YOUR INSTRUCTIONS:
Set down the entries once more, exactly as they are written.

AVAILABLE RECORDS:
________________

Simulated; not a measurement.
{"formula": "LaN", "space_group": "Fm-3m", "property": "sound speeds, the Debye temperature, and rough estimates of the thermal conductivity", "method": {"name": "Christoffel's equation for sound, starting from the crystal as relaxed in LDA", "program": "dft", "run_in": "LDA", "by_quantity": ["Debye temperature, longitudinal speed of sound, transverse speed of sound: LDA, from the elastic constants"], "in_general": "The elastic constants, from strained cells in the ground state's own method, give the speeds and the Debye temperature. Cahill's model gives the conductivity of a glass, and Slack's formula a rough one for the crystal, with no scattering calculated and the anharmonicity guessed from Poisson's ratio. In our test on 51 measured crystals, with r²SCAN's elastic constants, Slack's was typically off by a factor of 2.6, either way. The ground state's own program gives the stresses. Our own scripts fit the elastic constants to them, and apply the published formulas."}, "structure": {"cell": {"a": 5.216}, "sites": [["La", "4a", 0, 0, 0], ["N", "4b", 0.5, 0.5, 0.5]], "relaxed_in": "LDA", "starting_structure": "a measured one from the Crystallography Open Database"}, "values": {"longitudinal_sound_speed_of_a_polycrystal_in_km/s": 5.67, "shear_sound_speed_of_a_polycrystal_in_km/s": 3.14, "Debye_mean_of_the_sound_speeds_in_km/s": 3.5, "highest_sound_speed_in_any_direction_in_km/s": 5.7, "lowest_sound_speed_in_any_direction_in_km/s": 3.11, "acoustic_impedance_of_a_polycrystal_in_MRayl": 40.6, "Debye_temperature_from_the_elastic_constants_in_K": 399, "least_lattice_thermal_conductivity_at_300_K_by_Cahill's_model_in_W/(m_K)": 0.87, "lattice_thermal_conductivity_at_300_K_by_Slack's_formula_in_W/(m_K)": null}, "notes_on_the_results": {"notes": ["Sound, from the elastic constants by the DFT code's LDA: in a polycrystal 5.67 km/s lengthwise and 3.14 in shear, from a bulk modulus of 136 GPa, a shear modulus of 70.6 GPa and a density of 7.16 g/cm³. Its acoustic impedance is 40.6 MRayl.", "The three waves' speeds in km/s are 5.70, 3.11 and 3.11 along a. Over all directions they range from 3.11 to 5.70.", "Debye temperature: 399 K, from a mean speed of 3.50 km/s, which is over the single crystal's directions and weights the slowest waves most.", "Cahill's model gives 0.87 W/(m K) at 300 K for the conductivity that its lattice would have as a glass, which is roughly the least that it could have.", "In LDA it is a metal, whose electrons carry and scatter heat, so Slack's estimate is left out."]}, "run_times": {"this_calculation": ["LDA relaxation in a fixed cell for the elastic constants, 2 runs (2 atoms, 22×22×22 k-mesh, 1 step): 2 to 3 s each on 16 vCPUs (AMD EPYC)."]}}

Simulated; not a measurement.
{"formula": "Ba2CaPbSe4", "space_group": "P2/m", "property": "band gap", "method": {"name": "HSE06, without phonons or spin–orbit coupling, but for the values that name the coupling", "program": "dft", "known_error": "In our tests on 56 compounds of Tl, Pb or Bi, HSE06 without spin–orbit coupling missed the measured gap by 0.5 eV on average, and was usually too wide."}, "notes": ["The change that spin–orbit coupling makes to the gap is from HSE06 made self-consistent with it.", "In our tests on 16 gaps under 4 eV, HSE06 with the coupling was 0.2 eV narrower than measured on average, and it can be 1 eV narrower in an ionic crystal.", "Coordinates of k are in the reciprocal axes of the conventional cell."], "values": {"band_gap_eV": 2.65, "gap_type": "indirect", "valence_top_at": "zone-boundary point k = (0, 0, 0.5)", "conduction_bottom_at": "Γ", "least_direct_gap_eV": 2.89, "least_direct_gap_at": "zone-boundary point k = (0.5, 0, 0)", "band_gap_with_spin_orbit_eV": 2.41, "least_direct_gap_with_spin_orbit_eV": 2.52}, "structure": {"cell": {"a": 7.716, "b": 4.467, "c": 7.774, "beta": 109.41}, "sites": [["Ba", "1a", 0, 0, 0], ["Ba", "1f", 0, 0.5, 0.5], ["Ca", "1e", 0.5, 0.5, 0], ["Pb", "1g", 0.5, 0, 0.5], ["Se", "2m", 0.2725, 0, 0.7634], ["Se", "2n", 0.2689, 0.5, 0.2498]], "relaxed_in": "r²SCAN+rVV10", "starting_structure": "a calculated one from the Alexandria database"}, "ground_state": {"method": "r²SCAN+rVV10", "program": "dft", "energy_above_hull_meV_per_atom": 33, "band_gap_eV": 2.23, "band_gap_with_spin_orbit_eV": 2.11, "magnetic_order": "none"}, "run_times": {"this_property": ["HSE06 single point with band energies, 2 runs (8 atoms): 16 s (18 k-points, bands at 2 k-points) and 22 s (45 k-points, bands at 10 k-points) on 16 vCPUs (Intel Xeon).", "HSE06+SOC single point with band energies (8 atoms, 18 k-points, bands at 2 k-points): 68 s on 16 vCPUs (Intel Xeon).", "Together these used 28 vCPU-minutes."]}}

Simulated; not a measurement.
{"formula": "La3Ga2AlO9", "space_group": "P-3m1", "property": "band gap", "method": {"name": "HSE06, without phonons or spin–orbit coupling, but for the values that name the coupling", "program": "dft", "known_error": "In our tests on crystals other than halides to which it gave 4 to 6 eV, HSE06 missed 14 measured band gaps by 0.4 eV on average, nearly always too narrow, and 28 edges of absorption by as much, either way."}, "structure": {"cell": {"a": 5.44, "c": 6.664}, "sites": [["La", "1a", 0, 0, 0], ["La", "2d", "1/3", "2/3", 0.3326], ["Ga", "2d", "1/3", "2/3", 0.8289], ["Al", "1b", 0, 0, 0.5], ["O", "3e", 0.5, 0, 0], ["O", "6i", 0.1635, 0.8365, 0.6626]], "relaxed_in": "r²SCAN", "starting_structure": "a calculated one from the Alexandria database"}, "values": {"band_gap_eV": 4.76, "gap_type": "indirect", "valence_top_at": "A", "conduction_bottom_at": "Γ", "least_direct_gap_eV": 5.0, "least_direct_gap_at": "Γ", "band_gap_with_spin_orbit_eV": 4.75}, "ground_state": {"method": "r²SCAN", "program": "dft", "energy_above_hull_meV_per_atom": 27, "band_gap_eV": 3.93, "magnetic_order": "none"}, "notes_on_the_results": {"notes": ["The gap with spin–orbit coupling is HSE06's, less the 0.01 eV that the coupling takes from the gap in r²SCAN on this structure."]}, "run_times": {"this_property": ["HSE06 single point with band energies (15 atoms, 36 k-points, bands at 3 k-points): 19 s on 16 vCPUs (AMD EPYC).", "r²SCAN+SOC single point with band energies (15 atoms, 72 k-points, with a search for the band edges over many further k-points): 12 s on 16 vCPUs (AMD EPYC).", "Together these used 8.3 vCPU-minutes.", "Of these, the runs added for a study of the band edges with spin–orbit coupling (methods run: r²SCAN+SOC) used 3.2 vCPU-minutes.", "A calculation may also rest on runs that weren't added for it."]}}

________________

ANSWER SECTION:
Simulated; not a measurement.
{"formula": "LaN", "space_group": "Fm-3m", "property": "sound speeds, the Debye temperature, and rough estimates of the thermal conductivity", "method": {"name": "Christoffel's equation for sound, starting from the crystal as relaxed in LDA", "program": "dft", "run_in": "LDA", "by_quantity": ["Debye temperature, longitudinal speed of sound, transverse speed of sound: LDA, from the elastic constants"], "in_general": "The elastic constants, from strained cells in the ground state's own method, give the speeds and the Debye temperature. Cahill's model gives the conductivity of a glass, and Slack's formula a rough one for the crystal, with no scattering calculated and the anharmonicity guessed from Poisson's ratio. In our test on 51 measured crystals, with r²SCAN's elastic constants, Slack's was typically off by a factor of 2.6, either way. The ground state's own program gives the stresses. Our own scripts fit the elastic constants to them, and apply the published formulas."}, "structure": {"cell": {"a": 5.216}, "sites": [["La", "4a", 0, 0, 0], ["N", "4b", 0.5, 0.5, 0.5]], "relaxed_in": "LDA", "starting_structure": "a measured one from the Crystallography Open Database"}, "values": {"longitudinal_sound_speed_of_a_polycrystal_in_km/s": 5.67, "shear_sound_speed_of_a_polycrystal_in_km/s": 3.14, "Debye_mean_of_the_sound_speeds_in_km/s": 3.5, "highest_sound_speed_in_any_direction_in_km/s": 5.7, "lowest_sound_speed_in_any_direction_in_km/s": 3.11, "acoustic_impedance_of_a_polycrystal_in_MRayl": 40.6, "Debye_temperature_from_the_elastic_constants_in_K": 399, "least_lattice_thermal_conductivity_at_300_K_by_Cahill's_model_in_W/(m_K)": 0.87, "lattice_thermal_conductivity_at_300_K_by_Slack's_formula_in_W/(m_K)": null}, "notes_on_the_results": {"notes": ["Sound, from the elastic constants by the DFT code's LDA: in a polycrystal 5.67 km/s lengthwise and 3.14 in shear, from a bulk modulus of 136 GPa, a shear modulus of 70.6 GPa and a density of 7.16 g/cm³. Its acoustic impedance is 40.6 MRayl.", "The three waves' speeds in km/s are 5.70, 3.11 and 3.11 along a. Over all directions they range from 3.11 to 5.70.", "Debye temperature: 399 K, from a mean speed of 3.50 km/s, which is over the single crystal's directions and weights the slowest waves most.", "Cahill's model gives 0.87 W/(m K) at 300 K for the conductivity that its lattice would have as a glass, which is roughly the least that it could have.", "In LDA it is a metal, whose electrons carry and scatter heat, so Slack's estimate is left out."]}, "run_times": {"this_calculation": ["LDA relaxation in a fixed cell for the elastic constants, 2 runs (2 atoms, 22×22×22 k-mesh, 1 step): 2 to 3 s each on 16 vCPUs (AMD EPYC)."]}}

Simulated; not a measurement.
{"formula": "Ba2CaPbSe4", "space_group": "P2/m", "property": "band gap", "method": {"name": "HSE06, without phonons or spin–orbit coupling, but for the values that name the coupling", "program": "dft", "known_error": "In our tests on 56 compounds of Tl, Pb or Bi, HSE06 without spin–orbit coupling missed the measured gap by 0.5 eV on average, and was usually too wide."}, "notes": ["The change that spin–orbit coupling makes to the gap is from HSE06 made self-consistent with it.", "In our tests on 16 gaps under 4 eV, HSE06 with the coupling was 0.2 eV narrower than measured on average, and it can be 1 eV narrower in an ionic crystal.", "Coordinates of k are in the reciprocal axes of the conventional cell."], "values": {"band_gap_eV": 2.65, "gap_type": "indirect", "valence_top_at": "zone-boundary point k = (0, 0, 0.5)", "conduction_bottom_at": "Γ", "least_direct_gap_eV": 2.89, "least_direct_gap_at": "zone-boundary point k = (0.5, 0, 0)", "band_gap_with_spin_orbit_eV": 2.41, "least_direct_gap_with_spin_orbit_eV": 2.52}, "structure": {"cell": {"a": 7.716, "b": 4.467, "c": 7.774, "beta": 109.41}, "sites": [["Ba", "1a", 0, 0, 0], ["Ba", "1f", 0, 0.5, 0.5], ["Ca", "1e", 0.5, 0.5, 0], ["Pb", "1g", 0.5, 0, 0.5], ["Se", "2m", 0.2725, 0, 0.7634], ["Se", "2n", 0.2689, 0.5, 0.2498]], "relaxed_in": "r²SCAN+rVV10", "starting_structure": "a calculated one from the Alexandria database"}, "ground_state": {"method": "r²SCAN+rVV10", "program": "dft", "energy_above_hull_meV_per_atom": 33, "band_gap_eV": 2.23, "band_gap_with_spin_orbit_eV": 2.11, "magnetic_order": "none"}, "run_times": {"this_property": ["HSE06 single point with band energies, 2 runs (8 atoms): 16 s (18 k-points, bands at 2 k-points) and 22 s (45 k-points, bands at 10 k-points) on 16 vCPUs (Intel Xeon).", "HSE06+SOC single point with band energies (8 atoms, 18 k-points, bands at 2 k-points): 68 s on 16 vCPUs (Intel Xeon).", "Together these used 28 vCPU-minutes."]}}

Simulated; not a measurement.
{"formula": "La3Ga2AlO9", "space_group": "P-3m1", "property": "band gap", "method": {"name": "HSE06, without phonons or spin–orbit coupling, but for the values that name the coupling", "program": "dft", "known_error": "In our tests on crystals other than halides to which it gave 4 to 6 eV, HSE06 missed 14 measured band gaps by 0.4 eV on average, nearly always too narrow, and 28 edges of absorption by as much, either way."}, "structure": {"cell": {"a": 5.44, "c": 6.664}, "sites": [["La", "1a", 0, 0, 0], ["La", "2d", "1/3", "2/3", 0.3326], ["Ga", "2d", "1/3", "2/3", 0.8289], ["Al", "1b", 0, 0, 0.5], ["O", "3e", 0.5, 0, 0], ["O", "6i", 0.1635, 0.8365, 0.6626]], "relaxed_in": "r²SCAN", "starting_structure": "a calculated one from the Alexandria database"}, "values": {"band_gap_eV": 4.76, "gap_type": "indirect", "valence_top_at": "A", "conduction_bottom_at": "Γ", "least_direct_gap_eV": 5.0, "least_direct_gap_at": "Γ", "band_gap_with_spin_orbit_eV": 4.75}, "ground_state": {"method": "r²SCAN", "program": "dft", "energy_above_hull_meV_per_atom": 27, "band_gap_eV": 3.93, "magnetic_order": "none"}, "notes_on_the_results": {"notes": ["The gap with spin–orbit coupling is HSE06's, less the 0.01 eV that the coupling takes from the gap in r²SCAN on this structure."]}, "run_times": {"this_property": ["HSE06 single point with band energies (15 atoms, 36 k-points, bands at 3 k-points): 19 s on 16 vCPUs (AMD EPYC).", "r²SCAN+SOC single point with band energies (15 atoms, 72 k-points, with a search for the band edges over many further k-points): 12 s on 16 vCPUs (AMD EPYC).", "Together these used 8.3 vCPU-minutes.", "Of these, the runs added for a study of the band edges with spin–orbit coupling (methods run: r²SCAN+SOC) used 3.2 vCPU-minutes.", "A calculation may also rest on runs that weren't added for it."]}}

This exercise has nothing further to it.